Household Income and Home Values
As of 2022, the median household income in Maryland has risen to $108,200, which is a 178% increase from 1990. However, the median home value in Maryland has increased to $460,000. That’s a 298% increase! Not a bad return on investment for all the Baby Boomers…but, what about their Millennial children buying homes in this market?
It’s easy to look back and say historically, interest rates were higher “back in the day,” but the reality is that this is not our parents’ real estate market. In order for all things to be equal, the median household income today would have to increase 120% up to $237,640, or the median home value would have to drop down to $321,990. This doesn’t factor in the current low supply and high demand of housing inventory or the additional emotional and financial impact it has on homebuyers today.
Affordability Affecting Home Buyers
Affordability is a major issue for Millennial home buyers today because of the widening gap between income, home prices, and the cost to borrow money.
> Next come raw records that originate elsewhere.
Simulation summary

[r²SCAN+U+rVV10] Ba4CaCu2O6(CO3) (No. 38), (010) face: ionisation energy = 2.75 eV
[r²SCAN] NbSn (P63/mmc): bulk modulus B = 113 GPa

Crystal; Space group; System; Functional; Result
ordered NiGe0.25Si0.75; P21, #4; -4.5% biaxial strain in the (001) plane; DFT-PBE; "electronic density of states near the Fermi level (within about 0.4 eV) 0.270 states/eV per atom; strain energy per atom 20.51 meV/atom; half-trace of the in-plane stress tensor (compression negative) -5.919 GPa"
TaNbW2S4Se4; P-6m2, #187; -0.8% biaxial strain in the (0001) plane; optB88-vdW; electronic density of states near the Fermi level (within about 0.4 eV) 0.404 states/eV per atom
HfW3Mo2N6; C2/m; at 2 GPa; DFT-PBE; electronic density of states near the Fermi level (within about 0.4 eV) 0.375 states/eV per atom
Nb5MoC3O3; P3m1; on the lattice of Nb5MoC3N3; LAK; electronic density of states near the Fermi level (within about 0.4 eV) 0.412 states/eV per atom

Simulation summary

## ordered Sr$_{0.375}$Ca$_{0.625}$ (11-20) surface in No. 166, film 4.0 angstroms in thickness
optB88-vdW results
remark: doubtful
N(E) within ~0.2 eV of E$_{F}$: 1.471 states/eV per atom

## IrNi$_{2}$Zn$_{3}$Zr$_{3}$ (10-10) surface in No. 189, film 18.3 angstroms in thickness
DFT-LDA results
N(E) within ~0.2 eV of E$_{F}$: 0.807 states/eV per atom

## V$_{9}$W (010) surface in No. 11, film 6.3 angstroms in thickness
HSE results
N(E) within ~0.2 eV of E$_{F}$: 0.950 states/eV per atom

## Al$_{2}$NiY (100) surface in No. 65, film 8.3 angstroms in thickness
HSE results
N(E) within ~0.2 eV of E$_{F}$: 0.565 states/eV per atom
crystal & case & functional & remark & isotropic part of the ²⁹Si hyperfine tensor [MHz] & A$_{dip}$(²⁹Si) (A∥ = A$_{iso}$ + 2A_dip) [MHz] \\
\hline
4H-SiC & pair made of an O interstitial and an O interstitial, 4H polytype, charge +1, spin 1/2, about Cs symmetry, nucleus: Si with 4 C at 1.81 to 1.89 Å, 1.81 Å from the atom with the most spin, mean of 2 alike & PBEsol on HSE06 geometries & this charge is never the stable one; the isotropic part lacks core polarization & 16.2 & 0.71 \\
First-principles data

Calculations on the (1 0 0) surface of Li₂SrAsH in Cmcm, No. 63 (4.2 Å thick film) with HSE06 yield a distance between the film's outermost nuclei of 2.131 Å and a shortest distance between two atoms of 1.824 Å.

Calculations on the (11-20) surface of SrHOBr in P6₃mc, No. 186 (4.1 Å thick film) with HSE06 yield a distance between the film's outermost nuclei of 2.752 Å and a shortest distance between two atoms of 0.958 Å.

Calculations on the (1 1 0) surface of LiC₂HO₂ in P-1, No. 2 (8.9 Å thick film) with HSE06 yield a distance between the film's outermost nuclei of 7.436 Å and a shortest distance between two atoms of 1.083 Å.

With HSE06, we obtain for the (0 1 0) surface of ordered Cs₀.₂K₀.₈H in C2/m, No. 12 (8.1 Å thick film) a distance between the film's outermost nuclei of 6.712 Å and a shortest distance between two atoms of 2.614 Å.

r2SCAN meta-GGA gives hexagonal Gd$_2$PdSi$_3$ [P6/mmm] a reflectance (450 nm) of 46 %, a reflectance (550 nm) of 49 %, a reflectance (633 nm) of 49 % and a reflectance (650 nm) of 48 %. HSE06 hybrid DFT predicts that monoclinic Na$_2$CuHgF$_6$ [P2$_1$/c] has a calculated band gap of 4.15 eV. r2SCAN meta-GGA predicts that InAl3N4 [Cm] has an electrons per atom (filled shells, In 5s) of 0.7, a band centre from the valence band top (filled shells, In 5s) of -5.99 eV, an electrons per atom (filled shells, In 5p) of 1.0, a band centre from the valence band top (filled shells, In 5p) of -2.92 eV, an electrons per atom (filled shells, Al 3p) of 0.8 and a band centre from the valence band top (filled shells, Al 3p) of -3.28 eV. r2SCAN meta-GGA gives tetragonal CoFeRhS$_4$ [P4$_1$22] a nearest neighbours (Co–S) of 2.22 Å, a nearest neighbours (Rh–S) of 2.37 Å and a nearest neighbours (Fe–S) of 2.41 Å. HSE06 hybrid DFT gives La3YSe6 [R-3] a calculated least direct gap of 3.23 eV, a calculated band gap with spin-orbit coupling of 3.07 eV and a calculated least direct gap with spin-orbit coupling of 3.10 eV. r2SCAN meta-GGA predicts that triclinic MgTiSiO$_5$ [P1] has an electron mass (at 4° from b) of 2.1 m_e, an electron mass (at 20° from c) of 7.0 m_e and an electron mass (at 5° from the normal to the bc plane) of 34 m_e. r2SCAN meta-GGA gives LiCuSnO4 [C2/m] an electrons per atom (filled shells, Cu 3d) of 9.0, a band centre from the valence band top (filled shells, Cu 3d) of -3.31 eV, an electrons per atom (filled shells, Sn 5s) of 0.6, a band centre from the valence band top (filled shells, Sn 5s) of -6.47 eV, an electrons per atom (filled shells, Sn 5p) of 0.9 and a band centre from the valence band top (filled shells, Sn 5p) of -4.07 eV. r2SCAN+rVV10 gives Sr2AuP2 [C2/m] a formation energy of -1.06 eV/atom.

According to PBE, SrZrO3 (Amm2) has a formation energy of -3.26 eV/atom. As measured, SrZrO3 (Pnma) has a formation enthalpy of -3.6634 eV/atom (298 K).

At the PBEsol level, rhombohedral MnCo3PbGa3 (R3) shows a formation energy of 0.00 eV/atom.

At the PBE level, hexagonal Sc2Co3Pd3 (P63/mmc) shows a formation energy of -0.37 eV/atom.

According to PBE, tetragonal KScHf2O6 (P4/mmm) has a formation energy of -2.98 eV/atom.

According to PBE, hexagonal InBC (P-6m2) has a formation energy of 0.42 eV/atom.

According to PBE, rhombohedral Li2SbNbS6 (R3) has a formation energy of -0.64 eV/atom.

According to PBE, tetragonal rutile tin(IV) oxide has a formation energy of -1.50 eV/atom. Measurements on it find a formation enthalpy of -580.7 kJ/mol (tetragonal, 298 K).

According to PET-OMat-S (machine-learned potential), tetragonal NaAgCl2 (P4/mmm) has a formation energy of -1.27 eV/atom.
formula, space group, theory, result
trigonal HfTi₃Sn₂C₂, P3m1, DFT (r2SCAN), interband part of Im ε(ω) at a photon energy of 0.5 eV 29; interband part of Im ε(ω) at a photon energy of 0.75 eV 39; interband part of Im ε(ω) at a photon energy of 1 eV 23; interband part of Im ε(ω) at a photon energy of 1.25 eV 17; interband part of Im ε(ω) at a photon energy of 1.5 eV 17; interband part of Im ε(ω) at a photon energy of 2 eV 17
rhombohedral K₄La₃CeS₈, R-3m, r2SCAN+rVV10, formation enthalpy -2.19 eV per atom
SmIrSb, Pnma, DFT (r2SCAN), orbital-resolved DOS at EF for Sm 5d (eV⁻¹ per Sm atom) 0.44; orbital-resolved DOS at EF for Ir 5d (eV⁻¹ per Ir atom) 0.48; orbital-resolved DOS at EF for Sb 5s (eV⁻¹ per Sb atom) 0.033; orbital-resolved DOS at EF for Sb 5p (eV⁻¹ per Sb atom) 0.29
cubic TiCo₄In, F-43m, DFT (r2SCAN), C_abs/V of a small sphere in water (400–700 nm) 13 μm²/μm³; C_abs/V of a small sphere in water (700–1350 nm) 3.5 μm²/μm³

First-principles data

Q: What does HSE06 hybrid DFT give for the (100) surface of BaIr2In5 in Immm (4.3 Å film)?
A: The calculated band-gap energy is 0.0 eV.

Q: What does HSE06 hybrid DFT give for Zr2AuAl2 in P4/mbm?
A: The calculated band-gap energy is 0.0 eV.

Calculated properties

## adsorbate-free Ru(0001), surface Ru atom (bonded to 9 Ru, and to Cl of the adsorbate; level with the adsorbate-free surface's top heavy atom; one of 3 alike) beside intact adsorbed SiCl4, coverage 0.99 per nm²
r2SCAN+rVV10 results
remark: at best metastable, as a reacted form is lower
shortest bond length Ru-Ru: 2.59 Å
longest bond length Ru-Ru: 2.76 Å
bond length Ru-Cl (to the adsorbate): 2.65 Å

Within DFT (LDA), Sn3SSe2 (space group P-3m1) (at 3 GPa) is found to have a calculated bandgap of 0.0 eV. Within DFT (r2SCAN), Al₂InN₅Sc₂ (space group No. 44) (Imm2 ordering, 37% unlike pairs) is found to have a unit cell dimension a of 3.064 Å, a cell parameter along the b axis of 4.439 Å, a unit-cell edge length c of 15.41 Å, a theoretical density of 5.208 g/cm³ and a mean nearest-neighbour (NN) spacing of 2.116 Å. HfGeO4 (space group Cmmm) was studied in HSEsol, where its calculated E_g^dir equals 3.198 eV. ordered AlP₀.₅As₀.₅ (space group No. 160) was studied in DFT (r2SCAN), where its minimum optical phonon frequency ω_min at the Γ point (imaginary modes negative) equals 96.33 cm^-1. Within HSE06@PBE, InGaAl2N4 (space group P-42m) (+1.5% biaxial strain in the (100) plane) is found to have a calculated E_g^dir of 3.091 eV. Within SCAN, Cd₂MgMn₃Te₆ (space group No. 123) is found to have a net spin moment of 1.2 Bohr magnetons per atom. Co₃Fe (space group No. 221) was studied in MACE-MPA-0 (machine-learned potential), where its polycrystalline P-wave velocity equals 4.949 km s⁻¹, its aggregate shear-wave velocity V_S equals 2.349 km s⁻¹ and its Debye temperature from elastic wave velocities equals 350.5 K. Within WC, Ba₂CaO₉Ti₃ (space group No. 38) (remark: doubtful: it includes the strain energy of another functional's geometry) is found to have a heat of formation of -3.2 eV atom⁻¹. Within HSE06@PBE, CsBC7 (space group Amm2) is found to have a calculated E_g^dir of 0.676 eV. Within BLYP, ordered In₀.₅Al₀.₅N (space group No. 160) is found to have an average volume per atom of 14 Å³ per atom. Within WC, hcp Pb (space group P63/mmc) is found to have an average DOS within approximately ±0.2 eV of the Fermi level of 0.546 states/eV per atom. Si3GeO8 (space group Pmmm) (+0.5% uniaxial strain along [100]) was studied in DFT (r2SCAN), where its calculated bandgap equals 4.8 eV. Within DFT (r2SCAN), N₂TiV (space group No. 25) is found to have a theoretical density of 5.757 g/cm³, a mean nearest-neighbour (NN) spacing of 2.082 Å, a unit cell dimension a of 2.663 Å, a cell parameter along the b axis of 2.817 Å, a unit-cell edge length c of 4.877 Å and a ⟨d⟩ from the Ti site to its 6 NNs of 2.117 Å. Within r²SCAN+rVV10, Se₄SnV (space group No. 10) (remark: doubtful: it includes the strain energy of another functional's geometry) is found to have a heat of formation of -0.6 eV atom⁻¹. Within PET-OMAD-S (machine-learned potential), AgO₃Sb (space group No. 148) (with the lattice vectors of KSbO₃) is found to have a C11 of 58.09 GPa, a C12 of -15.31 GPa, a C13 of -89.63 GPa, a C33 of -84.08 GPa and a C44 of -24.82 GPa. Within DFT (PBEsol), CLi₆S (space group No. 187) is found to have a theoretical density of 1.454 g/cm³ and a minimum first-shell coordination distance d_min of C of 2.075 Å.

Within DFT-r2SCAN, Y7CuIr16O48 (P31m) (remark: the magnetic order is undecided) is found to have a magnetization M of 0.03 Bohr magnetons per atom.

A neutral nitrogen vacancy defect in As1 N1 Sr3 (Pnma, orthorhombic) was studied in DFT-r2SCAN, where its change in net magnetic moment per vacancy equals 0.00 Bohr magnetons.

Within DFT-r2SCAN, the (10-11) face of Li1 Pd3 Rh1 Zn3 (R-3m, rhombohedral) is found to have a surface energy σ of 1.51 J/m².

Within r2SCAN+rVV10, the (1 1 4) face of Pb1 Te32 Zn31 (Pm, monoclinic) is found to have a surface energy σ of 0.41 J/m².

Within DFT-PBEsol, the (2 1 1) face of scandium(II) oxide (ScO) (Fm-3m, cubic) is found to have a surface energy σ of 1.42 J/m².

Within DFT-r2SCAN, a hydrogen interstitial in Be3 Cu2 Ni1 (P-3m1, trigonal) is found to have a binding energy for single-H insertion of -0.76 eV, a change in cell volume induced by one extra hydrogen atom of 3.6 Å^3 and a M_tot(host cell + one H atom) − M_tot(host cell) of 0.00 Bohr magnetons.

The (1 1 0) face of Sr2LuNbO6 double perovskite was studied in DFT-r2SCAN, where its surface energy σ equals 1.21 J/m².

Cs1 La1 S2 (R-3m, rhombohedral) was studied in DFT-r2SCAN, where its theoretical minimum vertical gap between the valence and conduction bands equals 3.02 eV.

C2 Os1 Re4 (P63/mmc, hexagonal) was studied in DFT-r2SCAN, where its shear modulus equals 278 GPa and its Young's modulus equals 683 GPa.

Within DFT-r2SCAN, Ba1 K1 Mo1 O6 Rh1 (F-43m, cubic) is found to have a shear modulus of 100 GPa and a Young's modulus of 252 GPa.

Au1 Bi1 O16 Tm2 V4 (P-4m2, tetragonal) was studied in DFT-r2SCAN, where its ρ_calc equals 6.43 g cm⁻³.

Within DFT-r2SCAN, the (001) surface of SrCa(O2)(OH)2 (P2/m) is found to have an E_vac − E_VBM of 3.84 eV.

Within DFT-r2SCAN, Li2ZnZrO4 (I-4m2) is found to have an enthalpy of formation of -2.58 eV atom⁻¹.

La2 O6 U1 (P212121, orthorhombic) was studied in DFT-r2SCAN, where its ρ_calc equals 6.91 g cm⁻³, its E_compound − E_competing phases equals 34 meV/atom and its cohesion energy equals 7.02 eV atom⁻¹.

RbCu9Sn4 (R-3m) was studied in r2SCAN+rVV10, where its shear modulus equals 20 GPa and its Young's modulus equals 54 GPa.

Within RPBE, the (3 3 1) face of Au7 In3 Pd8 (Cmmm, orthorhombic) is found to have a RPBE-calculated adsorption energy E_ads for CO of -0.98 eV.

Within DFT-r2SCAN, S21 V11 (R-3, rhombohedral) is found to have a highest magnetic moment on any atom of 1.80 Bohr magnetons, a magnetization of 0.26 T and an E(lowest non-FM order) − E(FM) of 8 meV per magnetic atom.

The (0 0 1) face of Ge6 Ni6 Pd5 (I4/mmm, tetragonal) was studied in the study of adsorption in HSE06+D4 (starting from r2SCAN's structures), where its E_ads of CO (HSE06+D4) equals -0.22 eV.

Al31Sn16SbTe16 (P2) was studied in HSEsol, where its volume equals 29.7 Å^3/atom.

HfTi2C3 (P-3m1) was studied in DFT-r2SCAN, where its shear modulus equals 189 GPa and its Young's modulus equals 453 GPa.

Within DFT-HSE06, CdF2·2H2O (I-4m2, tetragonal) is found to have a theoretical minimum vertical gap between the valence and conduction bands of 6.21 eV.

Ir11 La4 (P-3m1, trigonal) was studied in DFT-r2SCAN, where its shear modulus equals 56 GPa and its Young's modulus equals 154 GPa.

Ga1 Hg1 In1 S2 Se2 (C2, monoclinic) was studied in DFT-r2SCAN, where its shallow-donor binding energy in the hydrogenic effective-mass approximation equals 16.86 meV, its donor Bohr radius equals 35.4 Å and its total (electronic + ionic) dielectric constant ε0 for screening of a point charge equals 12.1.

Within DFT-HSE06, Hf1 O6 Sn2 (P42/mnm, tetragonal) is found to have a theoretical bandgap of 4.21 eV.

In 1990 the average homebuyer putting 20% down would have to come up with $23,100, which was 59% of their annual income. Their monthly payment would have been $811 (plus taxes and insurance) and equal to 25% of their monthly income. Today, the average homebuyer putting 20% down would have to come up with $92,000, which is 85% of their annual income. And their monthly payment of $3,229 (plus taxes and insurance) and equal to 36% of their monthly income.
Of course, we can’t blame the Boomers for wanting to live the American Dream. They were simply subject to their own market conditions, and if anything, it goes to show that real estate can be a great long-term investment vehicle. In 2021, I helped my parents sell my childhood home, and albeit a bit sad, it was a wonderful experience to watch them be rewarded for their hard work and commitment as they moved on to the next chapter of their lives.
It is, however, unfair to compare those market conditions to what we see Millennial buyers facing today, even if interest rates are still historically lower. There are a lot of uncertainties in the world today, and no one has a crystal ball. It is going to require a new generation of leaders to solve these complex problems. There is one thing I am certain of, people will always need a place to call home and raise a family, no matter what the cost.